Archives: New York Review of Books

7th June 2015

Bernini: He Had the Touch

For 17th century popes, Bernini was the go-to guy for busts and sculptures. Besides being affable and highly religious he worked tirelessly and could be relied on to finish a commission. Inspired by Caravaggio’s natural style, he took Baroque sculpture to its zenith. Looking at a terra cotta model, Pope Innocent reportedly said “the only way to resist executing one of his works is not to see them”.

Gawking at Quixote

Cervantes’ Don Quixote is perhaps literature’s greatest comic hero. Charles Coypel, painter to Louis XV, produced a celebrated series of paintings to be made into tapestries. On the 400th anniversary of Cervantes’ work, the Frick is showing some of these tapestries next to their matching paintings. “There is a sense here…of a world that is shamelessly secular and free from guilt, ready to amuse itself and amuse us.”

6th June 2015

Phillip Guston: Hilarious and Horrifying

Beautifully written synopsis of a new book on Phillip Guston, the late American artist. Acclaimed in the late 1940’s as a major Abstract painter, he then turned his back on the style that had brought him fame. By 1970 he had developed a more modernist style that was influential among younger artists but did not gain wider recognition until a retrospective one year after his death in 1980.
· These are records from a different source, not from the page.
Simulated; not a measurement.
{"formula": "Ta6MoFe", "space_group": "I4/mmm", "property": "relaxed structure and formation energy", "method": {"name": "r²SCAN", "program": "dft", "known_error": "On magnetic metals in our tests, it missed measured formation enthalpies by 0.08 eV per atom and volumes by 2% on average. Its competing phases and elements may have used any of our builds. Put on one zero, their energies agreed within 0.13 meV per atom in nine of ten, but about one magnetic run in fifty ended in another state."}, "notes": ["A learned potential took the relaxation's first steps, and DFT finished it. No distortion of lower symmetry was looked for, except any that an order of spins or orbitals brings, so the crystal may be unstable against one.", "The values with spin–orbit coupling rest on a further run, with no atom moved and the spins started along c. All the others leave it out.", "The hull is built from a list of measured and predicted phases of these elements, in the same method. Most of those were relaxed by a learned potential and then loosely by DFT, which in a few left the potential's cell as it was.", "In our tests the cohesive energies of 22 transition metals missed by 0.4 eV per atom on average, and a compound carries its elements' errors in proportion.", "The states at the Fermi level are averaged over about 0.1 eV.", "A label such as Ta1 counts that element's sites, in the structure's order.", "The formation energy is relative to bcc Ta, bcc Mo and ferromagnetic bcc Fe.", "Our list of phases has no other structure of this formula, so none was compared.", "r²SCAN puts the magnetic metals Cr, Fe and Co too low in energy beside many of their compounds, so one that has been made can seem unstable, most of all where that element is among its competing phases. In our tests, the formation energies of CoSb, Co₂P, Zr₂Co, HfCo₂, FeGe, FeSi and Cr₃Si lay about 0.1 to 0.2 eV per atom above measured ones, but those of Pt's alloys with Cr or Fe (CrPt₃, FePt, FePt₃ and Fe₃Pt) lay about as far below.", "r²SCAN can give a metal moments that are too large, or that the real one lacks, and can choose the wrong order."], "structure": {"cell": {"a": 4.509, "c": 13.221}, "sites": [["Ta", "4e", 0, 0, 0.2496], ["Ta", "8g", 0, 0.5, 0.1176], ["Mo", "2a", 0, 0, 0], ["Fe", "2b", 0, 0, 0.5]], "relaxed_in": "r²SCAN", "before_relaxation": {"source": "a calculated one from the Alexandria database", "space_group": "I4/mmm", "cell": {"a": 4.531, "c": 13.207}, "sites": [["Ta", "4e", 0, 0, 0.2495], ["Ta", "8g", 0, 0.5, 0.1184], ["Mo", "2a", 0, 0, 0], ["Fe", "2b", 0, 0, 0.5]]}}, "values": {"formation_energy_eV_per_atom": -0.052, "energy_above_hull_meV_per_atom": 37, "cohesive_energy_eV_per_atom": 7.31, "band_gap_eV": 0.0, "states_at_fermi_level_per_eV_per_atom": 0.68, "unenhanced_sommerfeld_coefficient_mJ_per_K2_per_mol_of_atoms": 1.61, "density_g_per_cm3": 15.29, "volume_Å3_per_atom": 16.8, "magnetic_order": "antiferromagnetic", "kind_of_order_is_decided_in_this_method": true, "net_moment_μB_per_formula_unit": 0.0, "formation_energy_with_spin_orbit_eV_per_atom": -0.059, "band_gap_with_spin_orbit_eV": 0.0, "states_at_fermi_level_with_spin_orbit_per_eV_per_atom": 0.71, "dimensions_of_bonding": 3, "is_polar": false, "nearest_neighbours_Å": {"Ta–Fe": 2.74, "Ta–Mo": 2.74, "Ta–Ta": 2.85}, "neighbours": {"Ta1": "12 Ta (4 at 2.85, 4 at 2.86 and 4 at 3.19 Å), 1 Mo at 3.30 Å and 1 Fe at 3.31 Å", "Ta2": "2 Mo at 2.74 Å, 2 Fe at 2.74 Å and 10 Ta at 2.85 to 3.50 Å", "Mo": "10 Ta (8 at 2.74 and 2 at 3.30 Å) and 4 Fe at 3.19 Å", "Fe": "10 Ta (8 at 2.74 and 2 at 3.31 Å) and 4 Mo at 3.19 Å"}, "lowest_mixture_of_other_formulas": [{"formula": "Ta5Mo2", "space_group": "C2/m", "share_of_atoms": 0.438, "formation_energy_eV_per_atom": -0.141, "structure_is_from": "Alexandria"}, {"formula": "Ta", "space_group": "P-42_1m", "share_of_atoms": 0.292, "formation_energy_eV_per_atom": -0.01, "lies_below_the_elements_reference": true, "structure_is_from": "the Materials Project"}, {"formula": "Ta7Fe6", "space_group": "R-3m", "share_of_atoms": 0.271, "formation_energy_eV_per_atom": -0.089, "structure_is_from": "the Materials Project"}], "energy_above_that_mixture_meV_per_atom": 37}, "notes_on_the_results": {"notes": ["The relaxed crystal is itself among the listed phases, one from Alexandria."]}, "run_times": {"relaxation_and_ground_state": ["The learned potential PET-OMat, first guess at the structure, which DFT may not use (8 atoms): 7 s on 4 vCPUs (AMD EPYC).", "r²SCAN single point, 13 runs: from 5 s (8 atoms, 400 k-points, light settings) to 2.1 min (16 atoms, 144 k-points, spin-polarised, light settings) on 4 vCPUs, summing to 8.2 min.", "r²SCAN single point (16 atoms, 400 k-points, spin-polarised): 26 s on 16 vCPUs (AMD EPYC).", "r²SCAN relaxation (8 atoms, 256 k-points, spin-polarised, 5 steps): 17 s on 4 vCPUs (AMD EPYC 9R45).", "r²SCAN relaxation, 3 runs (spin-polarised): from 15 s (16 atoms, 128 k-points, 5 steps) to 33 s (16 atoms, 400 k-points, 5 steps) on 16 vCPUs (AMD EPYC), summing to 72 s.", "r²SCAN single point with band energies (16 atoms, 400 k-points, bands at 166 k-points, spin-polarised): 2.5 min on 16 vCPUs (Intel Xeon).", "r²SCAN single point with density of states (16 atoms, 90 k-points, 720-point k-mesh for the density of states, spin-polarised): 30 s on 16 vCPUs (AMD EPYC).", "r²SCAN+SOC single point with density of states (16 atoms, 90 k-points, 720-point k-mesh for the density of states): 7.7 min on 16 vCPUs (Intel Xeon).", "Together these used 3.8 vCPU-hours."]}}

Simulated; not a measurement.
{"formula": "Bi2NiO6", "space_group": "P4_2/mnm", "property": "surface energy and work function", "of": {"face": "(0 0 1)", "terminations": ["NiO2, with BiO2 at 1.59 Å beneath it as cut", "BiO2, with BiO2 at 1.69 Å beneath it as cut"]}, "method": {"name": "r²SCAN on a slab", "program": "dft", "known_error": "In our r²SCAN tests on four faces of Fe and Ni, work functions were 0.25 to 1.0 eV too low, and Fe's mean surface energy matched measurement; other magnets' are untested."}, "notes": ["The slab was started in the crystal's magnetic order, and no other was tried at the face.", "The surface stress is rough: in our test on one face of a metal, it went from 0.8 to 1.9 N/m with the mesh and the thickness.", "The moments are sizes, for each element's outermost atoms, however deep those lie. Each is within a sphere whose radius is about 0.4 of its atom's shortest bond, so a change in that bond at the face changes the value by that alone.", "The cut breaks 8.6 Bi–O (2.13 Å) and 8.6 Ni–O (2.03 Å) bonds per nm², for the two new faces together.", "The slab's two sides differ, so its energy and stress are their means, and any pair of numbers is in the order of the terminations.", "The slab's atoms weren't shaken in DFT, so any distortion that orders the orbitals at the face may have been missed. In our tests with a U on six faces whose ions have a choice of orbitals, shaking lowered two surface energies, by 12 and 23%.", "The slab is bare and stoichiometric. A learned potential (PET-OMat) chose its cut and starting positions, from which r²SCAN relaxed it, with its middle held. A reconstruction may have been missed, and no other thickness was tried.", "The values leave out spin–orbit coupling.", "The remaining notes are on the crystal's structure and ground state.", "Without a U, r²SCAN can turn an insulating oxide or halide with moments into a metal.", "r²SCAN can give a metal moments that are too large, or that the real one lacks, and can choose the wrong order."], "caution": "Some of these results are doubtful; see the notes after them.", "values": {"mean_surface_energy_J_per_m2": 1.26, "work_function_eV": [6.76, 5.91], "mean_tensile_surface_stress_averaged_over_directions_N_per_m": 1.1, "outer_atoms_move_out_from_slab_middle_A": [{"Ni": -0.22, "O": 0.04}, {"Bi": -0.07, "O": -0.01}], "moment_within_spheres_of_topmost_atoms_μB": [{"Ni": 1.68}, {"Ni": 1.56}], "their_moment_within_spheres_in_the_crystal_μB": [{"Ni": 1.59}, {"Ni": 1.59}]}, "structure": {"cell": {"a": 4.818, "c": 9.725}, "sites": [["Bi", "4e", 0, 0, 0.3331], ["Ni", "2a", 0, 0, 0], ["O", "4f", 0.2975, 0.2975, 0], ["O", "8j", 0.3107, 0.3107, 0.3388]], "relaxed_in": "r²SCAN", "starting_structure": "a calculated one from the Materials Project", "slab": {"atoms": 72, "thickness_A": 19.4, "surface_cell": {"a": 4.82, "b": 9.64, "gamma": 90.0}}}, "ground_state": {"method": "r²SCAN", "program": "dft", "energy_above_hull_meV_per_atom": 56, "magnetic_order": "antiferromagnetic"}, "notes_on_the_results": {"notes": ["In r²SCAN+U (U = 2.4 eV on Ni) the crystal has a gap of 0.11 eV. Here it's relaxed and cut without the U, which our slabs keep only for closed shells, or for magnets with a clear gap. The slab's d or f electrons may still have settled in other orbitals than the crystal's, which isn't checked directly.", "Another cut of this face gives 1.21 J/m².", "The remaining notes are on the crystal's structure and ground state.", "Spin–orbit coupling takes the ground state's density of states at the Fermi level from 0.13 to 0.00 per eV per atom."]}, "run_times": {"this_property": ["The learned potential PET-OMat, first guess at the structure, which DFT may not use (36 atoms): 11 s on 4 vCPUs (AMD EPYC).", "The learned potential PET-OMat, screening and relaxations of candidate slabs, 6 runs: from 12 s (at most 96 atoms) to 6.7 min (at most 150 atoms, 6 faces) on 16 vCPUs (Intel Xeon), summing to 14 min.", "r²SCAN relaxation in a fixed cell, 4 runs (spin-polarised, cell with vacuum): from 5.4 min (108 atoms, 12 k-points, 8 steps) to 17 min (72 atoms, 32 k-points, 17 steps) on 16 vCPUs (AMD EPYC), summing to 35 min.", "r²SCAN single point, 2 runs (spin-polarised, cell with vacuum): 5.7 min (108 atoms, 24 k-points) and 6.0 min (72 atoms, 72 k-points) on 32 vCPUs (AMD EPYC).", "r²SCAN single point, 5 runs (spin-polarised): from 2.2 min (36 atoms, 504 k-points) to 7.4 min (72 atoms, 72 k-points, cell with vacuum) on 16 vCPUs (AMD EPYC), summing to 24 min.", "r²SCAN single point with band energies (72 atoms, 72 k-points, bands at 22 k-points, spin-polarised, cell with vacuum): 7.3 min on 32 vCPUs (AMD EPYC).", "Together these used 30 vCPU-hours.", "These runs were for 4 cuts of its faces together."]}}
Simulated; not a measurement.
{"formula": "Cs2KNpCl6", "space_group": "R-3m", "property": "electric field gradients and quadrupole couplings", "method": {"name": "r²SCAN+U (U = 1 eV on Np)", "program": "dft", "known_error": "In our tests on 74 crystals, none a known magnet or with a U, 83 quadrupole couplings lay typically 10% from the measured ones, but small ones can be far off, and in four salts with nearly degenerate d orbitals Fe's Mössbauer splittings were mostly 1.6 to 3 times too large."}, "notes": ["The gradients are for atoms at rest. Vzz is the tensor's principal value of largest size. A coupling is the size of eQVzz/h, for the isotope's tabulated quadrupole moment Q (Stone, IAEA, INDC(NDS)-0833, 2021).", "Spin–orbit coupling is left out, which can move the gradients at and beside Np. In our tests it moved some heavy elements' by next to nothing, and Bi's in Bi₂Se₃ by over half.", "The gradients are those of the magnetic state, whose order, uneven filling of the orbitals or slight distortion can give a site a gradient or an asymmetry that the structure's symmetry forbids. Where it makes a site's atoms differ, the largest is given. An NQR line leaves out the hyperfine field of that order, which would split it.", "The remaining notes are on the crystal's structure and ground state.", "The ground state's moments on neptunium are the spins alone, without the orbital moments that spin–orbit coupling brings. The real moments on neptunium, and their order, may be quite different, or they may vanish.", "r²SCAN+U can choose the wrong magnetic order, or give one to a crystal that really has none."], "caution": "The crystal's structure or ground state is in some doubt; see the notes after the results.", "values": {"sites": {"Cs": {"Vzz_1e21_V_per_m2": -0.38, "asymmetry": 0.0, "isotope": "133Cs", "quadrupole_coupling_size_MHz": 0.031, "highest_NQR_line_MHz": 0.007}, "K": {"Vzz_1e21_V_per_m2": 0.25, "asymmetry": 0.0, "isotope": "39K", "quadrupole_coupling_size_MHz": 0.359, "highest_NQR_line_MHz": 0.18}, "Np": {"Vzz_1e21_V_per_m2": null}, "Cl": {"Vzz_1e21_V_per_m2": 1.73, "asymmetry": 0.06, "Vzz_axis": "along its bonds to K and Np", "isotope": "35Cl", "quadrupole_coupling_size_MHz": 3.41, "highest_NQR_line_MHz": 1.71}}}, "structure": {"cell": {"a": 8.066, "c": 19.801}, "sites": [["Cs", "6c", 0, 0, 0.2592], ["K", "3a", 0, 0, 0], ["Np", "3b", 0, 0, 0.5], ["Cl", "18h", 0.1568, 0.8432, 0.5826]], "relaxed_in": "r²SCAN+U (U = 1 eV on Np)", "starting_structure": "a calculated one from the Open Quantum Materials Database"}, "ground_state": {"method": "r²SCAN+U", "program": "dft", "energy_above_hull_meV_per_atom": 22, "magnetic_order": "ferromagnetic", "kind_of_order_is_decided_in_this_method": false}, "notes_on_the_results": {"notes": ["In 10²¹ V/m², Vzz comes out as −12.5 (asymmetry 0.00) at Np. That isn't given as a value, since the f shell may be partly filled, and this calculation can't be relied on for which of its orbitals are filled.", "Among the atoms of Cl, Vzz lies along 3 different directions.", "By Löwdin's projections, Cl's p orbital along the axis of Vzz holds 1.81 electrons, and the two across it 1.86 each on average. These counts move charge from anions to cations, so they compare only between sites with like neighbours, and to about 0.03 electron. In our tests an imbalance of under 0.2 electron followed the gradient poorly.", "The remaining notes are on the crystal's structure and ground state.", "The magnetic order is undecided, since the lowest states are too close to rank with confidence. The spins lie 8.1 Å or more apart and hardly couple, so they would be paramagnetic at all but the lowest temperatures.", "The electrons with a U may settle in several states, and this is the lowest that a search found in this cell."]}, "run_times": {"this_property": ["r²SCAN+U single point with electric field gradients (10 atoms, 128 k-points, spin-polarised): 74 s on 4 vCPUs (Intel Xeon).", "r²SCAN+U single point (10 atoms, 128 k-points, spin-polarised): 1.8 min on 4 vCPUs (Intel Xeon).", "Together these used 12 vCPU-minutes."]}}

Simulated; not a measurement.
{"formula": "LaTeO4F", "space_group": "C2/m", "property": "orbital make-up of the electronic states", "method": {"name": "r²SCAN, with Löwdin's projections of the states", "program": "our DFT code", "known_error": "In our tests on 61 crystals, our DFT code and VASP agreed within 0.05 eV on a centre and 1 point on a share nine times in ten, but another choice of orbitals often changes a share by 10 to 60% of itself, and typically moves a centre by 0.1 eV, or by 0.3 for an early metal's d and 0.7 for a metal's p."}, "notes": ["Our DFT code projects the states on free atoms' orbitals, made orthogonal by Löwdin's method, and our own script averages over energy, so counts and shares are approximate.", "A shell's centre is the mean energy of the middle 80% of its filled states, over all its element's atoms, and its marks are the means around their 10% and 90% points. Its count includes its share of the bonds, so a formally empty shell has one too.", "What a shell has below the lowest energy that is counted, as in the 2s bands of N, O and F, is left out, so its count can be short.", "Energies are from the valence-band top, and states are counted down to −12 eV, or −17 for Te 5s. A shell may have gaps between its marks, so its centre is a mean and needn't be a level. Weight in a distant band can pull a mark far out, and the centre too.", "The shares of the highest filled and the lowest empty state are means over any states that are degenerate with them. Those within 0.3 eV can differ, since a flatter band nearby can outweigh that state.", "The rest of the states lies in shells that aren't named, such as most elements' outer s, or in no orbital, as between the atoms. Most metals' empty p shells aren't projected on, so their neighbours' counts and shares take in part of that weight.", "The d shell of La is wide enough to take in part of the neighbours' states, so its weight in the filled states can be too high.", "The f shell of La is empty in the free atom, so its count is mixed in from other states, and its weight in the filled states depends much on the projection.", "r²SCAN puts the empty f levels of La too low, so their share of the lowest empty states can be too high.", "These states are calculated without spin–orbit coupling, which would split Te 5p.", "The remaining notes are on the crystal's structure and ground state.", "The gap in r²SCAN is typically 20 to 30% too narrow, by our tests."], "structure": {"cell": {"a": 9.776, "b": 7.667, "c": 7.226, "beta": 105.98}, "sites": [["La", "4i", 0.2051, 0, 0.1199], ["Te", "4i", 0.3488, 0, 0.7151], ["O", "4i", 0.2364, 0, 0.4717], ["O", "4i", 0.4635, 0, 0.2659], ["O", "8j", 0.1945, 0.3205, 0.1439], ["F", "4i", 0.0234, 0, 0.8318]], "relaxed_in": "r²SCAN", "starting_structure": "a calculated one from the Alexandria database"}, "values": {"filled_shells": {"La 5d": {"electrons_per_atom": 1.0, "centre_eV": -2.29, "lower_mark_eV": -4.6, "upper_mark_eV": -0.9}, "La 4f": {"electrons_per_atom": 0.2, "centre_eV": -1.39, "lower_mark_eV": -3.6, "upper_mark_eV": -0.4}, "Te 5s": {"electrons_per_atom": 0.7, "centre_eV": -7.68, "lower_mark_eV": -8.9, "upper_mark_eV": -7.5}, "Te 5p": {"electrons_per_atom": 1.3, "centre_eV": -3.81, "lower_mark_eV": -4.1, "upper_mark_eV": -2.4}, "O 2p": {"electrons_per_atom": 4.9, "centre_eV": -1.4, "lower_mark_eV": -4.2, "upper_mark_eV": -0.2}, "F 2p": {"electrons_per_atom": 5.5, "centre_eV": -1.54, "lower_mark_eV": -2.2, "upper_mark_eV": -0.7}}, "shares_within_0.3_eV_of_the_valence_band_top_percent": {"O 2p": 95, "F 2p": 2, "the rest": 2}, "shares_within_0.3_eV_of_the_conduction_band_bottom_percent": {"O 2p": 37, "Te 5s": 29, "La 5d": 5, "La 4f": 3, "Te 5p": 1, "the rest": 25}, "shares_of_the_highest_filled_state_percent": {"O 2p": 94, "F 2p": 3, "the rest": 2}, "shares_of_the_lowest_empty_state_percent": {"O 2p": 34, "Te 5s": 25, "La 4f": 1, "Te 5p": 1, "the rest": 39}}, "ground_state": {"method": "r²SCAN", "program": "our DFT code", "energy_above_hull_meV_per_atom": 114, "magnetic_order": "none"}, "run_times": {"this_property": ["Our DFT code, r²SCAN single point with density of states (14 atoms, 100 k-points, 800-point k-mesh for the density of states): 31 s on 16 vCPUs (AMD EPYC)."]}}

Van Gogh: the Courage and the Cunning

Any large collection of van Gogh paintings will reveal the astonishing transformation in his art that occurred during his time in Paris in 1886-8. Julian Bell’s new biography of van Gogh sets out the personal back story. Having tried being an art dealer, a teacher and, at one stage, a preacher, all the while behaving like a drama queen, the van Gogh who arrived in Paris was producing notable drawings but heavy, wintery paintings. Incredibly, less than two years later, a genius painter of colour was revealed.